(Beginning of Excerpt)
I am, however, at this very moment, sitting in Teton National Park with mountains on one side of me a a chattering chipmunk on the other…so I thought I would write. The boys are out looking for great photos and I had to do grocery shopping. Peter kept trying to slip in “and laundry” and I did not even begin to bring that one to a head. He said he was kidding…. At any rate about an hour after they left, I drove into Jackson and ate pumpkin-ginger spelt pancakes with cinnamon spiced walnuts and real maple syrup and my drank my second cup of delicious coffee. I wandered through the little area around the cafe and ended up buying a desperately “needed” little zipper bag made by a local artist with very cool skulls screen painted on it. I got 3 books with real pages and finally found the coat I have dearly wanted in colors that weren’t nauseatingly combined for flash effect. I have had my Columbia jacket for about 15 years now and I had begun to recognize its serious flaws when newer and more beautiful and sleeker and warmer ones were being flaunted before me. This will not take the place of my maxi length super thick black wool coat, but it will give me something more effective in between. I was having a very spend-y day.

The trips to the grocery are unique in this journey as you can buy all you need in half an hour, but it takes over and hour to makes spaces, empty the melted ice from both coolers and decide which space is best for a couple days of meals!

We moved in and out of very cold temperatures and the return to Teton National Park is almost like getting to FL. I have bare feet and a short sleeved shirt on (no shorts tho – still with the long pants, just not the heavy duty ones!) Sitting in the sun was hot…but cloud cover that crept in and out immediately reminded me that I was not in FL at all. Of course there were only aspens and pines – no palms.

 

Yellowstone was everything everyone says about it…huge, beautiful, awesome, inspiring… The photographer’s conference went really well for the guys and they had plenty of time for going out indepentently and having their own custom-made adventures. They got to hear presentations by very well known and respected photographers and were generallly inspired by all parts of it. I went out with them on a couple of the adventures, but do not have the real motivation to do the 12 hour days they did. Age kept them from doing it daily, but there was every-other-day temptation that generally won them over again and again.

My perspectives fell into the more mundane realm, although I am proud of some of the photos I took. So I have decided to share thoughts on how I have marked time – I actually measured the time lapses in relationship to clothing changes through a given day, required by height or absence of the sun.

Sunrise was freezing – literally and icily so. We had frost on the camper and chairs and needed a scraper to get the ice off the windshield one morning. Being in a mummy bag set to tolerate 15degree temps was HEAVENLY! Mine ties around my head so that the only part of me that was screaming for mercy was my face. My feet were warm. My fingertips had full sensation. My silk longjohns are still perfect and they are the same pair that Tony and Gretchen gave me when I went to Armenia.
(End of Excerpt)
> _Requirement 1_
According to the travel account, for about how long has the writer had the Columbia jacket?
> _Requirement 2_
List all the parts of the body named in the paragraph of the travel account that begins "Sunrise was freezing".
(Beginning of Entries provided)
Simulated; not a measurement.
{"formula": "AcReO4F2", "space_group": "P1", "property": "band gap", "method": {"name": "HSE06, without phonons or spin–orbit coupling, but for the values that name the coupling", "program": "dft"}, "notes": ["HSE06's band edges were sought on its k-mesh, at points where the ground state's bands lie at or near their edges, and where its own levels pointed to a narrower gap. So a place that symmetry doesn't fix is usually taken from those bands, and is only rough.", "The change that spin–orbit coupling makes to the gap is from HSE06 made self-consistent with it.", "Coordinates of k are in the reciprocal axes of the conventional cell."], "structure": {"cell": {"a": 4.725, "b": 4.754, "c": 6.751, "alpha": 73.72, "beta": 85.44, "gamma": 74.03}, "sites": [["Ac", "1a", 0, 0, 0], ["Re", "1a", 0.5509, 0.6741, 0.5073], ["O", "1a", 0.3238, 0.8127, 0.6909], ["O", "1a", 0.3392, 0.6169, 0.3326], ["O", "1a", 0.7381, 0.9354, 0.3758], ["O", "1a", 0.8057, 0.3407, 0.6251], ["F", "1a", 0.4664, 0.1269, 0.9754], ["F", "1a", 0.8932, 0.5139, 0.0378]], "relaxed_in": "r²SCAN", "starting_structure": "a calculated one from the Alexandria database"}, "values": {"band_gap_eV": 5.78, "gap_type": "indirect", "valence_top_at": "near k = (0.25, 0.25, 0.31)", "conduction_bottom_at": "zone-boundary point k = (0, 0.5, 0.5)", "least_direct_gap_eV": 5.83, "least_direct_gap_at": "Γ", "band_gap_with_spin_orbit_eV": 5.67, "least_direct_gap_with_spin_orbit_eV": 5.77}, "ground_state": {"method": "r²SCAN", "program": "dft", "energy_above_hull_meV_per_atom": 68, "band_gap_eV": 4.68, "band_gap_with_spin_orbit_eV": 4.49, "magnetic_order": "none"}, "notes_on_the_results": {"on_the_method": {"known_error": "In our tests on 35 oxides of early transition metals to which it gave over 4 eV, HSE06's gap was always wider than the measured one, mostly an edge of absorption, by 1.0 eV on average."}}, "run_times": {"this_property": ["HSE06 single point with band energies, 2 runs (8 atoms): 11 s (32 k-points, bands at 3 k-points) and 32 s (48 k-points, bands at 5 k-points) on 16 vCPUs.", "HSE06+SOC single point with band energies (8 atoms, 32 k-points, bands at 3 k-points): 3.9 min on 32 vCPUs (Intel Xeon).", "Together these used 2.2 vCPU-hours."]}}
(End of Entries provided)
(Beginning of Entries provided)
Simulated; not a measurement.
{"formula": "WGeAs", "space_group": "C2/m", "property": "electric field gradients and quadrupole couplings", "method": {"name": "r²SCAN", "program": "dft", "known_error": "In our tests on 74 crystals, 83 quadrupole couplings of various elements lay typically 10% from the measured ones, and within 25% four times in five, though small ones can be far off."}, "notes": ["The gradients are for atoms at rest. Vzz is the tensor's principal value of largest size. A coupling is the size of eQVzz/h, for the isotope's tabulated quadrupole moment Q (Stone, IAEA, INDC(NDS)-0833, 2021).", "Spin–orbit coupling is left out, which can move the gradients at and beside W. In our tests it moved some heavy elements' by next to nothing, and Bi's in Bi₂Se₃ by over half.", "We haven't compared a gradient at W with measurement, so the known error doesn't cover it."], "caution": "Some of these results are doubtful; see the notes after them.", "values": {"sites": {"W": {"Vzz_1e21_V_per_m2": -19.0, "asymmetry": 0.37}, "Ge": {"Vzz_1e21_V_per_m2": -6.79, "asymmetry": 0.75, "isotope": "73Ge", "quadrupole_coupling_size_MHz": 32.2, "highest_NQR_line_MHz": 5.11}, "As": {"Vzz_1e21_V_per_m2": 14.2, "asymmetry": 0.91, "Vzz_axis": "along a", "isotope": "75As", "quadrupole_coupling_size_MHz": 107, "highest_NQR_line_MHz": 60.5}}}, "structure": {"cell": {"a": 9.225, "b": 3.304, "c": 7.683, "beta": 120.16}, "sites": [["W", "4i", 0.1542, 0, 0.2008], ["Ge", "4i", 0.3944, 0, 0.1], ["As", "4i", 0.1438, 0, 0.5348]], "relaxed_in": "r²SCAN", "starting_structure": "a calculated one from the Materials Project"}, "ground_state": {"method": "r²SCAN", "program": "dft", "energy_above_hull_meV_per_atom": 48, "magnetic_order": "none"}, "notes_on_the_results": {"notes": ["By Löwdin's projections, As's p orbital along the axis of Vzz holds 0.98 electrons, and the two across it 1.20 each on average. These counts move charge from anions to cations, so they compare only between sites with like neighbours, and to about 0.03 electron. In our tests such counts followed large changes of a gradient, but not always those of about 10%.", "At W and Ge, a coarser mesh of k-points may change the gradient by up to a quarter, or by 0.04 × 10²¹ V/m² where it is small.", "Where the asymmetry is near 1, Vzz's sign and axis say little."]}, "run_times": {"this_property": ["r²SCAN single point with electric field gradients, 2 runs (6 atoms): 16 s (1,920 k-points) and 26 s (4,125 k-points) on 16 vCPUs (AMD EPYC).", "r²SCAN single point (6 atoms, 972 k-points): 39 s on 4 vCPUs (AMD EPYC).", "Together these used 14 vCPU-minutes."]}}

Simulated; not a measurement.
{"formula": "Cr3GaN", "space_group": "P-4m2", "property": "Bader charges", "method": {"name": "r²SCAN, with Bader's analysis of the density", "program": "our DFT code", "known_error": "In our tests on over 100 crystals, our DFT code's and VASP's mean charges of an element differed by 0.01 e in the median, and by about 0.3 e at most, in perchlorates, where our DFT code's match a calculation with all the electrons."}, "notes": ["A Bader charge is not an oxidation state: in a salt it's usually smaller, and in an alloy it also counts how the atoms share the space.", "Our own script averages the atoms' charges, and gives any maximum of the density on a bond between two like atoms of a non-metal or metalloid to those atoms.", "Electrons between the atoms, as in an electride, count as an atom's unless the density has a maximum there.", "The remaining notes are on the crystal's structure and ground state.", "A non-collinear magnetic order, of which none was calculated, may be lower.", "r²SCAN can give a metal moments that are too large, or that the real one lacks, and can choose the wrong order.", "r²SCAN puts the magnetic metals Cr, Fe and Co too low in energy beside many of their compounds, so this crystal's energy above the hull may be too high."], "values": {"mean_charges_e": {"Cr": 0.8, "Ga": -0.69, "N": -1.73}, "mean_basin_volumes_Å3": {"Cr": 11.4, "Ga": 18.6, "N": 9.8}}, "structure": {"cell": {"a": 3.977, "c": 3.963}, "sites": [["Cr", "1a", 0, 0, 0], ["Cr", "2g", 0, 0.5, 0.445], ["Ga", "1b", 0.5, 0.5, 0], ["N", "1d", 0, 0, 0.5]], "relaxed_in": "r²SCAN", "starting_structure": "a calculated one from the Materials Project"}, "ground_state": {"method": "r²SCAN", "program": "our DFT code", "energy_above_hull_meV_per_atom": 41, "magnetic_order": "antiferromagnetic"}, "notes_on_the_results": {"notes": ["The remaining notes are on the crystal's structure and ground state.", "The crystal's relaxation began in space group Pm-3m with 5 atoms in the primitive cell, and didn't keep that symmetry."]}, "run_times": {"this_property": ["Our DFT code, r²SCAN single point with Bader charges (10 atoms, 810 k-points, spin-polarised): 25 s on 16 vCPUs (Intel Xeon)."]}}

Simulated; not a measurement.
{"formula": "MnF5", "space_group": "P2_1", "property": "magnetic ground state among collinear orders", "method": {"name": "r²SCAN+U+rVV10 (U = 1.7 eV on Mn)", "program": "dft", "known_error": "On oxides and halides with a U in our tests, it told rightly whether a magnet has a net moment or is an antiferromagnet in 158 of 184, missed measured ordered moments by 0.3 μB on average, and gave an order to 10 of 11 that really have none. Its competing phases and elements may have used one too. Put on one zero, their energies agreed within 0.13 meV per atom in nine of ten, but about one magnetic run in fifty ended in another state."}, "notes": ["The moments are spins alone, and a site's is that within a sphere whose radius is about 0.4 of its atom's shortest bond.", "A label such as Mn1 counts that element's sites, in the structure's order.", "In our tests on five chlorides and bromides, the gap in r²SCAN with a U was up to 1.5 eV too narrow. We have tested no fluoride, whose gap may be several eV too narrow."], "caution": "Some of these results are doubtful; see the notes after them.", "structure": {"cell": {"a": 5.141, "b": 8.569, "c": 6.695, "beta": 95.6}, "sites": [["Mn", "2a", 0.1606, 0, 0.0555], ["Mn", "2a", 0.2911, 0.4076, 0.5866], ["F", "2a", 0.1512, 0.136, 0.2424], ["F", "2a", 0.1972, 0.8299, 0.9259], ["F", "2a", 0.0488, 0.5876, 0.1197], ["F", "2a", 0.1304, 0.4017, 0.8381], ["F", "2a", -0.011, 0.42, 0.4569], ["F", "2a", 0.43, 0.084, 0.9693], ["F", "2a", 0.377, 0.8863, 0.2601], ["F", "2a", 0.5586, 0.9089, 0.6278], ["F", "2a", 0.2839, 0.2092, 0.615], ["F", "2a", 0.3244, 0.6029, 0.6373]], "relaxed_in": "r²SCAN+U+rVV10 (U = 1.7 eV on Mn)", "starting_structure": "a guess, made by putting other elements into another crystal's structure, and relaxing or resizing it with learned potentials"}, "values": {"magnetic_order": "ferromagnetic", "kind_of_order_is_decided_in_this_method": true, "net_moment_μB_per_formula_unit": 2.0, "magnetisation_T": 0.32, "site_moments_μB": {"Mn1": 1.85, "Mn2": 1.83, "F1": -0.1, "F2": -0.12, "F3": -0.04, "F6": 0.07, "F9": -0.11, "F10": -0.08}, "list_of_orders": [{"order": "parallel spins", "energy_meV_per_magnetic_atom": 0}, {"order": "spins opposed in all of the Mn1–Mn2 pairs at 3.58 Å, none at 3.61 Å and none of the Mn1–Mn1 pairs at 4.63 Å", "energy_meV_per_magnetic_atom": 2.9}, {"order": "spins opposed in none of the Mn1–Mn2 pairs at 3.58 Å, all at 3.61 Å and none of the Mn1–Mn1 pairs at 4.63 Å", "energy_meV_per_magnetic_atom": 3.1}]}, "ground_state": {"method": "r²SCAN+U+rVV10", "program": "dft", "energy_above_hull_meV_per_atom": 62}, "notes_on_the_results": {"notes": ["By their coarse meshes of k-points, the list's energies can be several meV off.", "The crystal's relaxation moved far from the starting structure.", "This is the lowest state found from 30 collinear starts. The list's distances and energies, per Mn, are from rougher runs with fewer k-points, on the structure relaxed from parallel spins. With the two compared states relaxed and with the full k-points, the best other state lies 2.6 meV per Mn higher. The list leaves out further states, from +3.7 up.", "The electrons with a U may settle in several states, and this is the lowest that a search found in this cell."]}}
(End of Entries provided)
(Beginning of Entries provided)
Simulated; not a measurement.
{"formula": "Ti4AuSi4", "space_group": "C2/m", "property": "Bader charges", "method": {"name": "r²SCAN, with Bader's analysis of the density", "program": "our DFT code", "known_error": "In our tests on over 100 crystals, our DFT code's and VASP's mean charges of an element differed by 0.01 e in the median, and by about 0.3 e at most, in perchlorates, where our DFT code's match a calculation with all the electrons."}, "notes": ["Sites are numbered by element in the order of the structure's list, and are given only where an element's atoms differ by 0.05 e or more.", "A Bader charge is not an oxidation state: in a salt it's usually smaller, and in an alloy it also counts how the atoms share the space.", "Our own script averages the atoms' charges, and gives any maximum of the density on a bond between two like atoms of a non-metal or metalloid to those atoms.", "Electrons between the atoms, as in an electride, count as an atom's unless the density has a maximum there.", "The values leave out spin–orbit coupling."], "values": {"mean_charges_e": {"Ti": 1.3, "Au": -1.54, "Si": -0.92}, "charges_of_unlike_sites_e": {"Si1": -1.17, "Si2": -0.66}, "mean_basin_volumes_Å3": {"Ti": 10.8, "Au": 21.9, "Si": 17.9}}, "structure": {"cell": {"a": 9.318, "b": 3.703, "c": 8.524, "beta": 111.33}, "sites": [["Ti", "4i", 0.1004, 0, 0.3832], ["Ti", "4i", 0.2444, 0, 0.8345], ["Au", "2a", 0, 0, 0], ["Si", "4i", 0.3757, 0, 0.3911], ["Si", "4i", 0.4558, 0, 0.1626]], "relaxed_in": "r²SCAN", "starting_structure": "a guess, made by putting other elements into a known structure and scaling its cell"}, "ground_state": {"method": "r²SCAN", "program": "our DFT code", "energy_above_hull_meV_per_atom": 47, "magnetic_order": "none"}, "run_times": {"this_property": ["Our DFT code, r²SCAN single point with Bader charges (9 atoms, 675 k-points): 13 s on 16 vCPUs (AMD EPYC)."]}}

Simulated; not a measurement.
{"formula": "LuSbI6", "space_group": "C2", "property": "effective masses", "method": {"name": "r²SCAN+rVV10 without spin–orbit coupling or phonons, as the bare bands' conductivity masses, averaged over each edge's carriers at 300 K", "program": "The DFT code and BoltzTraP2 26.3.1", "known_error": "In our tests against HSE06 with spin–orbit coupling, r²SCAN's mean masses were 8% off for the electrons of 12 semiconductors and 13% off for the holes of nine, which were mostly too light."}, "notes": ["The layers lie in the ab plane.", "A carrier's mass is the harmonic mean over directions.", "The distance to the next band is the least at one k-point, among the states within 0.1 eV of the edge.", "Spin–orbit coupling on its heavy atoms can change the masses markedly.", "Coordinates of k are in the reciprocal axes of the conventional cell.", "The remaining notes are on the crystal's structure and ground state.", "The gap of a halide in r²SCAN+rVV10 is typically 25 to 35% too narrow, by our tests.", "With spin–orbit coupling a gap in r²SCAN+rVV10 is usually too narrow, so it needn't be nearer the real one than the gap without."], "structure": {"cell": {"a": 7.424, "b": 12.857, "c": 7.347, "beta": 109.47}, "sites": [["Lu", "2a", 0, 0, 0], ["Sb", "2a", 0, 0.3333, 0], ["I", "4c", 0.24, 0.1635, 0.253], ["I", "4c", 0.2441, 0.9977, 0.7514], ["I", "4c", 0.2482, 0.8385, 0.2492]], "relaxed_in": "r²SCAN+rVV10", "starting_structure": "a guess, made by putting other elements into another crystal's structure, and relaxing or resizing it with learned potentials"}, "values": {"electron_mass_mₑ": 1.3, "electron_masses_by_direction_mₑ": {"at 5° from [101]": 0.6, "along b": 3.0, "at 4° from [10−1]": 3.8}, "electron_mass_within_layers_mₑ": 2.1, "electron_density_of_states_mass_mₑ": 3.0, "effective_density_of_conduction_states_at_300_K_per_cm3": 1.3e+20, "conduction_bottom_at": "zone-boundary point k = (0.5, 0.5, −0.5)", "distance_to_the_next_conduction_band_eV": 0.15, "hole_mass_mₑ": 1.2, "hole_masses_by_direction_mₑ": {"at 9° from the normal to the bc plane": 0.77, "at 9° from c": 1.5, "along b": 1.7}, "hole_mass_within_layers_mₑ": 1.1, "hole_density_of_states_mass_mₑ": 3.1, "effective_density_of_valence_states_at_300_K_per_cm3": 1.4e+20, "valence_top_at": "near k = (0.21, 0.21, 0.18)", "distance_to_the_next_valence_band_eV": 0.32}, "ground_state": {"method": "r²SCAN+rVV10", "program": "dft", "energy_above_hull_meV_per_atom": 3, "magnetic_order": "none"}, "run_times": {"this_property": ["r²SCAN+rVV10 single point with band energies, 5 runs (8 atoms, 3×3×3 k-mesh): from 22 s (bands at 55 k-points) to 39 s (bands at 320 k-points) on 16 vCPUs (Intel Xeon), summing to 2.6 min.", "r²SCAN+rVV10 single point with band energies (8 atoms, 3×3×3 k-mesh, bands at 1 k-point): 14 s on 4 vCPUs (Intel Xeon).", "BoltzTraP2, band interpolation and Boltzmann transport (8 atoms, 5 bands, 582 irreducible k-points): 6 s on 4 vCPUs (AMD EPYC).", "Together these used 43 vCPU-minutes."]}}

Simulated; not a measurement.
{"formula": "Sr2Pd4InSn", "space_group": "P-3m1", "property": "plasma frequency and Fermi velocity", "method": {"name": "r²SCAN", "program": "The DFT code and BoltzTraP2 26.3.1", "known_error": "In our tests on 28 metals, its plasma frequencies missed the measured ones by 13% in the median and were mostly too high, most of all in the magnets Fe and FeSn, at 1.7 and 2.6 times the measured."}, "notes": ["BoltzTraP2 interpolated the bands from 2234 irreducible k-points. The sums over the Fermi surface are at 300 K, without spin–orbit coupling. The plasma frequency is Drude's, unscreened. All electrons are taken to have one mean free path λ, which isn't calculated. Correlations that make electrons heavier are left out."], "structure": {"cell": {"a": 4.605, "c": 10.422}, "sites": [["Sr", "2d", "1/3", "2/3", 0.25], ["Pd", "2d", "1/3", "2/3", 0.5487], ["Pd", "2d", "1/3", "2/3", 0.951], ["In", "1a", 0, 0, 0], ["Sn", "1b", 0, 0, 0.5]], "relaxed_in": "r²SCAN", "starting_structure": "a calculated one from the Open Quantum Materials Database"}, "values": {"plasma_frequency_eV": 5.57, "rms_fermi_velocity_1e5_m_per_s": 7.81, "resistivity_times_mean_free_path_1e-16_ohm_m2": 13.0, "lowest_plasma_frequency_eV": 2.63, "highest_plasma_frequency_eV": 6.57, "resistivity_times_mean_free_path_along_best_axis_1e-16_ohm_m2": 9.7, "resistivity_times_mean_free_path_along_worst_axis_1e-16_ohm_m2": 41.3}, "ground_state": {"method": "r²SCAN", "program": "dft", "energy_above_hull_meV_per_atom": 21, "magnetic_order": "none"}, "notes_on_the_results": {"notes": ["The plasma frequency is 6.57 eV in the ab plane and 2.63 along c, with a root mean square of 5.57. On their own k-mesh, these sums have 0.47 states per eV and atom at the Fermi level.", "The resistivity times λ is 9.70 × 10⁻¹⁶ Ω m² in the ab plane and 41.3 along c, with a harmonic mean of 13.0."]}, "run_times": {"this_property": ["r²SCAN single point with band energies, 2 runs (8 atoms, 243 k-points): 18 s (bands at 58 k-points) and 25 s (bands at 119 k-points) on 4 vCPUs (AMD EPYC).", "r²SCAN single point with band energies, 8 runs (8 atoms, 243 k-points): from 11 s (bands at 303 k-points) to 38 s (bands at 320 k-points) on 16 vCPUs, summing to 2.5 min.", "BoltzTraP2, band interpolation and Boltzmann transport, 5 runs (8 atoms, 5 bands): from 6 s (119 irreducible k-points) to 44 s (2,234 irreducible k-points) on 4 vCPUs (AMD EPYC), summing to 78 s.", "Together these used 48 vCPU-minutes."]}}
(End of Entries provided)
> _Output 1_
About 15 years.

> _Output 2_
Head, face, feet, fingertips.